Other participants included N Seshagiri, director general, National Informatics Centre; Dewang Mehta, executive director, National Association of Software and Service Companies (Nasscom); Dhanendra Kumar, additional secretary, department of telecommunications; Ravi Marwah, CEO of Tata IBM; Michael Barnes, manager (government operations), Asia Pacific, Sun Microsystems, Thailand; and, Jacques-Andre Troesch, chief counsellor, Court of Audit and Account, France.
Sources said the speakers urged the government to keep out of venture capital activity. "It (venture capital) should be left to the industry and people who understand the sector," one of the participants said.
The government has suggested that financial institutions float venture capital funds with a corpus of Rs 50 crore each.
In an obvious reference to visa restrictions imposed by the US against movement of Indian software professionals, it was also suggested that the government should concentrate its efforts on convincing its counterparts to scale down non-tariff trade barriers.
"We have reduced import duties on software to zero and will do so in hardware also. This should be got across," was the refrain.
The country should focus on telecom software development rather than the low-level development work.
Some 14 states government have IT policies in place and another seven have set up IT task forces.
Speakers were of the view that the Indian software sector will sustain its rate of growth in future. The sector last year recorded a growth of over 50 per cent.
"It will not slow down. Criticisms of the sector being dependent on the Y2K solutions business are unfounded. The Y2K work accounts for just 12 per cent of the sector's turnover. After that, there will be the Euro-currency work etc.," one of them averred.

◆ WHAT THE TASK REQUIRES
According to the article on the Indian software sector, what corpus has the government suggested for each venture capital fund floated by financial institutions?

◆ THE DATA

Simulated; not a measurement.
{"formula": "ZrSi2O6", "space_group": "C2/c", "property": "point defect", "of": {"defect": "interstitial H"}, "method": {"name": "r²SCAN supercell at one k-point, searched from several starting structures in PBEsol, corrected for its size, and set against HSE06's band edges", "program": "VASP 6.6.1, with our DFT code for the band edges and the permittivity, and pydefect 0.10.1 for the correction", "known_error": "Hydrogen's levels were 0.07 eV from measured ones on average in eight semiconductors, though in wide gaps it came out deep where a shallow state is also seen; formation energies were 0.5 eV off for Schottky and Frenkel pairs, nearly all in halides, and a like calculation of neutral oxygen vacancies was 0.8 eV off."}, "notes": ["Charges from +1 to −1 were calculated, in a supercell of 72 atoms whose images lie 9.9 Å apart. There, at one mean-value k-point, away from Γ, VASP relaxed eleven defect structures with PBEsol, and then, with r²SCAN, the best at each charge that the defect held. A relaxation stops, often at its first step in the second functional, once it is predicted to gain under 4 meV more in the first or 8 meV in the second, and that gain is counted. One that runs out of steps may have up to 50 meV left. The size correction (after Kumagai and Oba) uses a static permittivity of 6.6 to 8.1 by axis.", "Only its likeliest places were calculated, so a lower one may have been missed. Only the nearest neighbours are listed, so longer bonds may be left out. HSE06 often makes so wide a gap too narrow, by a few tenths of an eV or, in the widest, by over 2 eV, so levels may lie further from one edge or both than is given, and one just inside the true gap may be missed. The edges' error also passes into the formation energies of charged states, and of those with a shallow or localised carrier.", "The remaining notes are on the crystal's structure and ground state.", "The gap in r²SCAN is typically 20 to 30% too narrow, by our tests."], "caution": "Some of these results are doubtful; see the notes after them.", "values": {"host_band_gap_eV": 6.79, "stable_charges": [1, -1], "further_charges_may_be_stable": true, "transition_levels": [{"charges": "+1/-1", "above_valence_band_eV": 4.75, "below_conduction_band_eV": 2.04}], "formation_energy_with_fermi_level_at_valence_band_top_eV": {"+1": -2.36, "-1": 7.14}, "formation_energy_with_fermi_level_in_mid_gap_eV": 1.03, "growth_for_these_energies": {"favours_the_defect": "most", "chemical_potentials_from_elements_at_0_K_eV": {"H": -0.71}, "in_equilibrium_with": ["H₂ gas at 1000 K and 1 bar"]}}, "structure": {"cell": {"a": 9.901, "b": 9.202, "c": 5.373, "beta": 109.2}, "sites": [["Zr", "4e", 0, 0.1175, 0.25], ["Si", "8f", 0.2011, 0.4208, 0.2432], ["O", "8f", 0.1228, 0.0643, 0.6418], ["O", "8f", 0.1447, 0.2553, 0.2124], ["O", "8f", 0.1442, 0.4998, 0.9595]], "relaxed_in": "r²SCAN", "starting_structure": "a calculated one from the Alexandria database"}, "ground_state": {"method": "r²SCAN", "program": "our DFT code", "energy_above_hull_meV_per_atom": 58, "magnetic_order": "none"}, "notes_on_the_results": {"notes": ["Aligned by the mean electrostatic potential, HSE06's valence-band top lies 0.82 eV below r²SCAN's, and its conduction-band bottom 0.38 eV above r²SCAN's, whose gap is 5.58 eV with the supercell's settings. Unless it is said below, a deep level stays put while those edges move, so its depth changes by that edge's shift.", "The level (+1/−1) takes more than one electron at once, but there the charge 0 lies 0.02 eV higher with its electron self-trapped (and its self-interaction taken out), so near that a negative U isn't shown.", "At a charge of +1, it has 1 O at 0.99 Å. At a charge of −1, it has 1 Zr at 1.83 Å.", "The following capture's numbers are only for information, and aren't settled, since one of its two states is never stable. At a charge of 0 the defect can capture a hole from the valence-band top, which frees 4.77 eV. The atoms then move, by 2.1 amu^½ Å in mass-weighted distance, and give 1.07 eV to phonons, so the emission peaks at 3.70 eV. Of that relaxation, 0.38 eV is the correction for the cell's size, mostly for the ions' polarisation beyond it. The motion and its forces are only those within the cell. By the forces that set off that motion, the phonons' mean energy is 86 meV, and so the Huang–Rhys factor is 12. That makes the band 0.71 eV wide at half its height in the cold, and 0.74 eV at 300 K. The two states' parabolas cross 3.2 eV up, which is the classical barrier to capture without light. Any error in HSE06's gap passes into these energies. This capture is at the level (+1/0), 4.77 eV above the valence-band top and 2.01 eV below the conduction-band bottom. That isn't among the levels above, since the state at a charge of 0 misses being stable by 0.02 eV where it comes nearest. In that state the electron traps itself. 80% of its orbital is on one Zr. The Zr's 6 bonds to O, of 1.94 to 2.25 Å, lengthen by between 0.03 and 0.13 Å.", "With the Fermi level at the valence-band top, the formation energy is 2.41 eV at a charge of 0. By these runs that charge is never stable.", "H₂ is taken as no richer than at 1000 K and 1 bar, and all else is at 0 K. Steam and hydrogen's other gaseous compounds are counted only as solids at 0 K, so in a crystal that hydrogen reduces easily the true formation energy is higher. With the Fermi level less than 2.36 eV above the valence-band top its energy is below zero, so it would form until it had pushed the Fermi level back."]}, "run_times": {"this_property": ["Our DFT code, r²SCAN single point (18 atoms, 45 k-points): 8 s on 4 vCPUs (Intel Xeon 6975P-C).", "Our DFT code, HSE06 single point with band energies (18 atoms, 24 k-points, bands at 3 k-points): 52 s on 16 vCPUs (Intel Xeon).", "Our DFT code, r²SCAN single point with band energies (18 atoms, 90 k-points, bands at 4 k-points): 53 s on 4 vCPUs (AMD EPYC 7R43).", "Our DFT code, r²SCAN DFPT Γ-point phonons, permittivity and Born charges with their ground state (18 atoms, 45 k-points, further k-points of its own for the field's response): 26 s on 16 vCPUs (AMD EPYC).", "pydefect, finite-size charge corrections, 16 runs: 2 to 4 s each on 4 vCPUs (AMD EPYC), summing to 43 s.", "Its runs, timed or not, include those on the perfect crystal, and any on an element, but not those behind its hull of competing phases."]}}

◆ YOUR SOLUTION
Rs 50 crore